The ambiguity of the bill is telling of the writers’ intentions. Under the proposal, a social event as casual as a hangout with friends or roommates has the potential to be considered an unruly gathering worthy of intervention on behalf of police officers.

Newark police already break up and shut down parties based on the criteria outlined in the newly-proposed bill. The bill is of course in many respects codifying what is already in practice, but it now makes explicit the often ridiculous and unwarranted grounds on which an “unruly gathering” might be busted, and makes even more explicit the targets of this ordinance. Ultimately, the ordinance will make it more difficult for students to be safe on a campus where students are going to continue to party no matter what laws, bills or ordinances stand in their way, and symbolically, the ordinance does little to mitigate longstanding tensions between students and the surrounding community.

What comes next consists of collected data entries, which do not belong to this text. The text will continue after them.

Calculated properties

compound & symmetry & system & theory & result \\
\hline
Nb3Ru4Cu & I4/mmm & (100) surface, 6.6 Å film & r²SCAN+rVV10+SOC & density of states within about 0.2 eV of the Fermi energy 0.936 states/eV per atom \\
Y2Sc2BiTe3 & Cmmm & - & DFT-PBEsol & calculated band-gap energy 0.00 eV \\
Co₂NiAl & R3m, #160 & (112̄0) face, 6.4 Å thick layer & DFT-PBEsol & mean nearest-neighbour distance 2.361 Å; extent of the slab's atomic coordinates along the surface normal 5.724 Å; minimum distance between any two atoms 2.289 Å \\
ordered Ag₂CdSn₀.₅Ge₀.₅S₄ & Pm, #6 & - & DFT-HSE06 & mean atomic volume 24.0 Å³ per atom \\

In the lab, CuI (F-43m) shows a formation enthalpy of -67.8 kJ/mol (298.15 K). We ran PET-MAD (a learned potential that was trained on r2SCAN), at its own relaxed structure and not DFT's on γ-CuI (No. 216) and found that its E_f is -0.19 eV atom⁻¹.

DFT results

formula & symmetry & theory & interlayer distance in the bulk crystal [Å] & d$_{min}$ (interlayer, atom to atom) [Å] \\
\hline
GeS$_2$ (germanium disulfide) & P2$_1$/c & r²SCAN+rVV10 & 5.72 & 3.46 \\
CoNbTe$_2$ & P2$_1$/c & r²SCAN+rVV10 & 7.35 & 3.86 \\
NbS$_3$ (niobium trisulfide) & P2$_1$/m & r²SCAN+rVV10 & 8.85 & 3.64 \\
NbNiTe5 & Cmcm & r²SCAN+rVV10 & 6.69 & 3.91 \\
Te$_3$V & Cmcm & r²SCAN+rVV10 & 6.76 & 3.98 \\
BiNiZr & Cmcm & r²SCAN+rVV10 & 9.96 & 4.07 \\
C$_{14}$H$_9$CuNO$_5$ & P2$_1$ & r²SCAN+rVV10 & 7.97 & 2.14 \\
Ca$_2$Cu$_2$Sr & Cmc2$_1$ & r²SCAN+rVV10 & 11.21 & 4.06 \\
AgSnP2Se6 & C2 & r²SCAN+rVV10 & 6.75 & 3.83 \\
F$_2$ORe & C2/m & r²SCAN+rVV10 & 5.40 & 2.83 \\
FeNbS$_5$ & P2$_1$/m & r²SCAN+rVV10 & 7.78 & 3.18 \\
Simulation summary

* HfZrSe$_{2}$Te$_{2}$, nanosheet: MS2 work function 4.9 eV
* NaGaSSe, nanosheet: DFT-PBE (remark: doubtful) work function 7.4 eV
* SeMoO$_{6}$, nanosheet: DFT (LDA) (remark: doubtful) work function 8.6 eV
* NbWSe$_{3}$S, nanosheet: DFT-PBE work function 5.5 eV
Calculated properties

* 2H-MoS2 [P63/mmc], O on S's site next to P on S's site, 2H polytype, at the measured lattice, charge -1, atom: Mo with 1 O at 2.06 Å, 4 S at 2.39 to 2.42 Å and 1 P at 2.44 Å, 2.1 Å from the defect: HSE06 ΔSCF on r2SCAN geometries (remark: such values missed their lab check, which had only other elements) E_B(Mo 3d) − E_B(Mo 3d, perfect crystal) -0.49 eV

Calculated properties

Crystal & Symmetry & Theory & Net moment [μB/atom] \\
\hline
CeNiSn & P63/mmc & r2SCAN & 0.00 \\
Tl2AuCl4 & P4/mmm & r²SCAN+rVV10 & 0.00 \\
cesium cerium thorium telluride CsCeThTe6 & Amm2, No. 38 & r²SCAN+rVV10 & 0.06 \\
V3AsSe3 & P63/m & r2SCAN & 0.00 \\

## Ga3N2As (P63mc, No. 186), manganese atom occupying a gallium lattice site (next to 4 N), on 1 of 24 sublattice sites
DFT-PBEsol results
remark: doubtful: the moment doesn't fit the electron count, so bands are partly filled on this k-mesh
M_tot per cell: 5.101 μB
largest on-site spin moment: 3.905 μB

## CdInSbSe (R3m), Zn substituting for Cd, 1 in 7
r2SCAN+SOC results
remark: doubtful: it includes the strain energy of another functional's geometry
substitutional energy: 0.2 eV

## MgCdTe2 (Pmc21, No. 26), zinc atom occupying a magnesium lattice site, on 1 of 8 sublattice sites
HSE06+SOC results
computed largest spacing between adjacent energy levels near the Fermi level: 2.051 eV
computed highest occupied to lowest unoccupied eigenvalue gap: 2.051 eV

## YTaO4 (yttrium tantalate) (Pmn21, No. 31), neutral missing yttrium atom, 24-atom simulation cell
DFT-HSE06 results
avg. 1NN radial relaxation around the defect (+ outward, − inward): 0.101 Å
maximum host-atom displacement: 0.503 Å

Of course, this burden falls on both sides, and Newark residents have plenty of legitimate grounds for discontent toward university students. But this ordinance will do nothing to help matters.

In attempt to avoid potential absurdity and address bills’ concerning ambiguity, the city council should hold a town hall in which both students and Newark residents are encouraged to attend.

Discussion is more appealing for many than an alternative that may have unintended effects on community safety. Since the bill is in the introduction phase and likely won’t soon go into effect without revisions following council meetings, it’s the perfect time to contact city officials and have your voices heard — just make sure they’re not too loud, or you might be cited for unruly behavior.